The three pieces on this disc are all secure pillars of the cello repertoire with the Dvorak being arguably collectors’ favourite cello concerto even when those by Elgar, Walton and Shostakovich are considered. This recording of the Dvorak concerto follows absolutely traditional lines and expectations with tempi, phrasing and dynamics conforming to expectations. Dorati ensures that not a single opportunity for dialogue is overlooked and is fully alive to the various dramatic opportunities. If all of this seems a little dull and lacking in character then those suspicions can readily be countered by the assertion that, instead of dullness, the very same security within a central concept of the work actually leads to a high degree of complete musical satisfaction.
The central item, Kol Nidrei by Bruch, while still being a fairly familiar piece today, seems to have fallen out of grace somewhat since the sleeve notes were written. These suggest that it matches Bruch’s 1st Violin concerto in terms of being known to the general public. That may be true when considered as a pair of known pieces by Bruch but there is nevertheless a huge gulf in their relative levels of popularity. However, regardless of those relative merits, this remains a most attractive Adagio and Starker plays it as well as could be expected.

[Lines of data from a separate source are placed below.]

At the GGA-PBEsol level, CaPb2Te3 (calcium lead telluride) (C2/m, #12) shows an electron effective mass of 0.16 m_e.
At the r2SCAN+D3(BJ) level, BiSe2 (bismuth selenide) (C2/m, #12) (ε = -3.6% along [010], all other strain components zero) shows an electron effective mass of 0.23 m_e.
According to r2SCAN+D3(BJ), C12H12S4 (P2_1/c, #14) (pressure: 2 GPa) (remark: doubtful) has an electron effective mass of 9.22 m_e.
According to LMBJ, ilmenite-type CaSnO3 has an electron effective mass of 0.55 m_e.
According to r²SCAN, ordered LiSn0.5Ge0.5S2 (Cm, #8) has an electron effective mass of 0.50 m_e.
According to r2SCAN+D3(BJ)-ATM, CsRbNaAs (P63mc) has an electron effective mass of 0.17 m_e.
At the WC level, zincblende MgSe shows an electron effective mass of 0.18 m_e.
At the optPBE-vdW level, As4Se5 (P2_1/m, #11) shows an electron effective mass of 0.49 m_e.
As measured, SrTiO3 (Pm-3m) has an electron mass of 1.8 mₑ (roughly, a density-of-states mass, at light doping, below 9 K, from the electronic specific heat, on Nb-doped single crystals). According to OFR2, cubic perovskite SrTiO3 ([001]–[110] shear strain: +1.5%) has an electron effective mass of 0.59 m_e.
According to LDA, C4H12Si (Pnma, #62) (pressure: 6 GPa) has an electron effective mass of 0.62 m_e.
According to GGA-PBEsol, Mg2HfGeO6 (R3, #146) (under uniaxial strain of +3.6% in the [0001] direction) has an electron effective mass of 0.43 m_e.
At the GGA-PBEsol level, TiSn3S7Se (R3m, #160) (under uniaxial strain of +2% in the [0001] direction) shows an electron effective mass of 0.62 m_e.
According to r2SCAN+rVV10, lithium niobate-type MgTiO3 (ε = +2.25% along [1-100], all other strain components zero) (remark: doubtful) has an electron effective mass of 1.97 m_e.
According to r²SCAN, Al2SnTe (aluminum tin telluride) (I-42d, #122) (cell parameters taken from Al2SnSe) (remark: doubtful: two programs disagree under PBEsol) has an electron effective mass of 0.36 m_e.
According to PBEsol+U, LiAlS2 (R-3m) has an electron effective mass of 0.51 m_e.
At the GGA-PBEsol level, K4AuH3 (Fmmm) (remark: doubtful) shows an electron effective mass of 0.46 m_e.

It leads very nicely onto the final piece, Tchaikovsky’s Rococo Variations.
Tchaikovsky’s Rococo Variations is a popular member of the regular cello repertoire and receives yet another satisfyingly traditional performance by Starker. The finale is perhaps, the most distinctive part of this recording being taken at a notably lively pace, once again with complete security. Dorati is the perfect conductor for this as he has a naturally lively approach to his conducting style and is not one to miss any opportunity for dramatic excitement. Otherwise all is as one would expect.
If all of this seems damning with faint praise, the reverse is actually the case. The sum total of this disc being an uncommonly satisfying collection of core repertoire played to perfection and given an equally satisfying SACD three channel sound-stage.